Monday's Olympic Reality

It is apparent to us at POTC that the fear has come back, as evidenced by 10 yr note closing at 3.81%. The Chinese Shanghai Composite Index is the wild card now as their market searches for a bottom. We have been warning our readers about the bursting of the Shanghai bubble for many months: The 1-year chart below illustrates the trouble that the Shanghai index is in, as we predicted. Investors/traders in the Chinese market are unable to sell stocks short. Accordingly the fall in the Shanghai Index will affect many world markets before it's all said and done. Ironically, the end of the Beijing Olympic Games will signal the beginning of a tighter monetary policy from the Chinese Central Bank, with increasing interest rates. Who knows where the Shanghai will end up when all is sold and done?

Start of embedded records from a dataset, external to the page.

Simulation summary

compound & symmetry & system & method & remark & result & experiment \\
\hline
Ti2V3Fe & R-3m & W substituting for Ti, 1 in 8 & DFT (r2SCAN) & - & density of electronic states g(E) within roughly 0.4 eV on either side of the Fermi level 0.753 states/eV per atom & - \\
TaW4Mo3 & Pmmm & Cr substitutional on Mo (CrMo) (site 1 of 2), 1 in 12 & DFT (r2SCAN) & - & ΔE_sub 0.7 eV & - \\
LaY5Al4 & P4/mmm & - & DFT (r2SCAN) & - & calculated energy band gap 0.0 eV & - \\
Mo6Ni7(10-11) surface & R-3m & 4.0 Å film & HSEsol & - & work function 4.4 eV & - \\
Al2PAs & P21/m & - & DFT-PBEsol & - & average volume per atom 22 Å3/atom & - \\
Mg2Rh3In & Cmmm & - & DFT (LDA) & - & density of electronic states g(E) within roughly 0.2 eV on either side of the Fermi level 0.414 states/eV per atom & - \\
CuGeO3 & - & Li substitutional on Cu (LiCu) in a sheet, 1 in 6 & DFT-PBEsol & - & work function 6.5 eV & - \\
beta-BeO & - & - & DFT (LDA) & - & calculated largest spacing between adjacent energy levels near the Fermi level 7.199 eV; calculated energy of the lowest unoccupied state relative to the highest occupied state 7.199 eV & BeO (P63mc): band gap = 10.59 eV (ground-state structure, not zinc-blende) \\
BaSrCdHg3 & R3m & - & PET-OMAD-S (machine-learned potential) & - & modulus of rigidity (Hill average) 10.85 GPa; E_VRH 29.46 GPa; largest normal-mode wavenumber at the simulation cell's Brillouin-zone center 123.1 1/cm; E_mix (ref. BaSrHg4 and BaSrCd4, both F-43m) -13.09 meV per atom; νH 0.358; polycrystalline P-wave velocity 2.278 km s⁻¹ & - \\
chalcopyrite CdGeP2 & - & Se substitutional on P (SeP), 1 in 16 & DFT-PBEsol & - & ΔE_sub 0.3 eV & - \\
Mo4Al3 & I4/mmm & neutral Mo vacancy defect (VMo) (next to 6 Al and 8 Mo), 35-atom cell, Al-rich & PET-MAD-S 1.6 (machine-learned potential) & - & energy of formation 2.6 eV & - \\
HfSSe & C2/m & atomically thin sheet, 3 layers & mTASK & - & EA 4.6 eV & - \\
Ni2ZnAl2 & P4/mbm & neutral Al-on-Ni antisite, 30-atom cell, from the pure elements & DFT (r2SCAN) & - & energy of formation 1.9 eV & - \\
Mg5Rh6Cu & C2/m & Pd substituting for Rh (next to 2 Cu, 6 Mg and 6 Rh), 1 in 12 & SevenNet-0 (machine-learned potential) & - & ΔE_sub -0.7 eV & - \\
LaFeIrSi2(100) surface & I-4m2 & 8.1 Å film & DFT (r2SCAN) & - & density of electronic states g(E) within roughly 0.2 eV on either side of the Fermi level 0.498 states/eV per atom; spin polarization near EF -11.94 %; largest on-site spin moment 2.435 μ_B & - \\
Cu2CdSiS4(100) surface & I-42m & 13.5 Å film & hybrid DFT (HSE06) & - & calculated energy band gap 1.9 eV & bulk Cu2CdSiS4 (orthorhombic, Pmn21): band gap = 2.45 eV \\
CoNiAs(110) surface & F-43m & 5.7 Å film & HSE03 & doubtful & work function 4.6 eV & - \\
Ni2CuAl2(11-20) surface & R3m & 9.3 Å film & hybrid DFT (HSE06) & - & density of electronic states g(E) within roughly 0.2 eV on either side of the Fermi level 0.344 states/eV per atom & - \\
SnSCNF & Pnma & - & rVV10 & - & a 7.801 angstrom; unit-cell parameter b 4.323 angstrom; unit-cell parameter c 11.67 angstrom & a = 7.594, b = 4.303, c = 11.946 Å (single crystal, 100 K, single-crystal X-ray diffraction, on the paper's own axes) \\
TiCuAl5 & R3m & - & DFT-PBEsol & - & density of electronic states g(E) within roughly 0.4 eV on either side of the Fermi level 0.586 states/eV per atom & - \\
Sr2ZnO3(001) surface & C2/c & 17.7 Å film & hybrid DFT (HSE06) & - & VBM depth below vacuum 5.4 eV & - \\
CrRhPt14 & P4/mmm & Zn substitutional on Pt (ZnPt) (site 5 of 5), 1 in 28 & DFT (r2SCAN) & - & density of electronic states g(E) within roughly 0.4 eV on either side of the Fermi level 1.169 states/eV per atom; spin polarization near EF 16.44 %; net μ_spin per cell 2.848 μ_B; largest on-site spin moment 3.114 μ_B & - \\
Fr2KAlCl6 & Fm-3m & - & DFT (r2SCAN) & - & electron effective mass 0.41 m₀ & - \\
BaCo2O3 & P2/m & - & DFT (r2SCAN) & - & total magnetic moment per atom 0.4 μ_B/atom & - \\
Co5Pd3 & P3m1 & (11-20) surface, 5.2 Å film & DFT (r2SCAN) & - & surface formation energy 1.9 J/m² & - \\
MgPd9Zn2 & P4/mmm & Hg substitutional on Zn (HgZn), 1 in 8 & BEEF-vdW & doubtful: it includes the strain energy of another functional's geometry & ΔE_sub 1.1 eV & - \\
TlF & Pmmn & - & hybrid DFT (HSE06) & - & average volume per atom 26 Å3/atom & TlF (Pma2): volume = 20.52 Å³/atom (diffraction) \\
La6Sn2NO & Fm-3m & C substitutional on N (CN), 1 in 4 & WC & - & density of electronic states g(E) within roughly 0.4 eV on either side of the Fermi level 0.714 states/eV per atom & - \\
BaScIrO6 & P312 & (11-20) surface, 5.3 Å film & DFT (r2SCAN) & - & surface formation energy 0.7 J/m² & - \\
SnIn2GeP4 & Fmm2 & - & DFT (r2SCAN) & - & a 7.963 angstrom; unit-cell parameter b 9.392 angstrom; unit-cell parameter c 10.32 angstrom & - \\
Ge2Si3C3 & Amm2 & neutral Ge self-interstitial (Ge_i), 32-atom cell, from the pure elements & DFT-PBEsol & - & energy of formation 3.5 eV & - \\
zinc-blende LiCl(110) surface & - & 15.4 Å film & hybrid DFT (HSE06) & - & ⟨dNN⟩ 2.331 angstrom; z_max − z_min of the slab's atomic positions 13.59 angstrom; min. internuclear distance 2.261 angstrom & - \\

This may seem like an extreme view, but if you will permit us to remind you... we called the top of crude oil at $147 and warned our readers that the firing of the starter pistol at the beginning of this summer’s Olympics would be simultaneous with the bursting of the crude oil bubble: Oil retreated from $147-8, and since 8-8-08 has dropped a further $7. We expect the S&P to ht 1,250 this week and ask that you exhibit caution with your trades, especially those that are long. We will be back in full force Tuesday and look forward to receiving your feedback on the blog or through e-mail as we continue to elucidate the psychology that drives much of the market movement that we see every week. The Psychology of the Call team


Anonymous said...

Good call on Nikky fellas, I see her bottoming out under 1,800.
Many months ago though, I did not believe this sort of thing was possible, a lot of well known financiers like Jimmy Rogers were actually recommending buying China.
These Olympics may have been there biggest stage for many a years to come. Again, nice bloggin'

Anonymous said...

You guys really hate China, don't you, but damit I think you're right.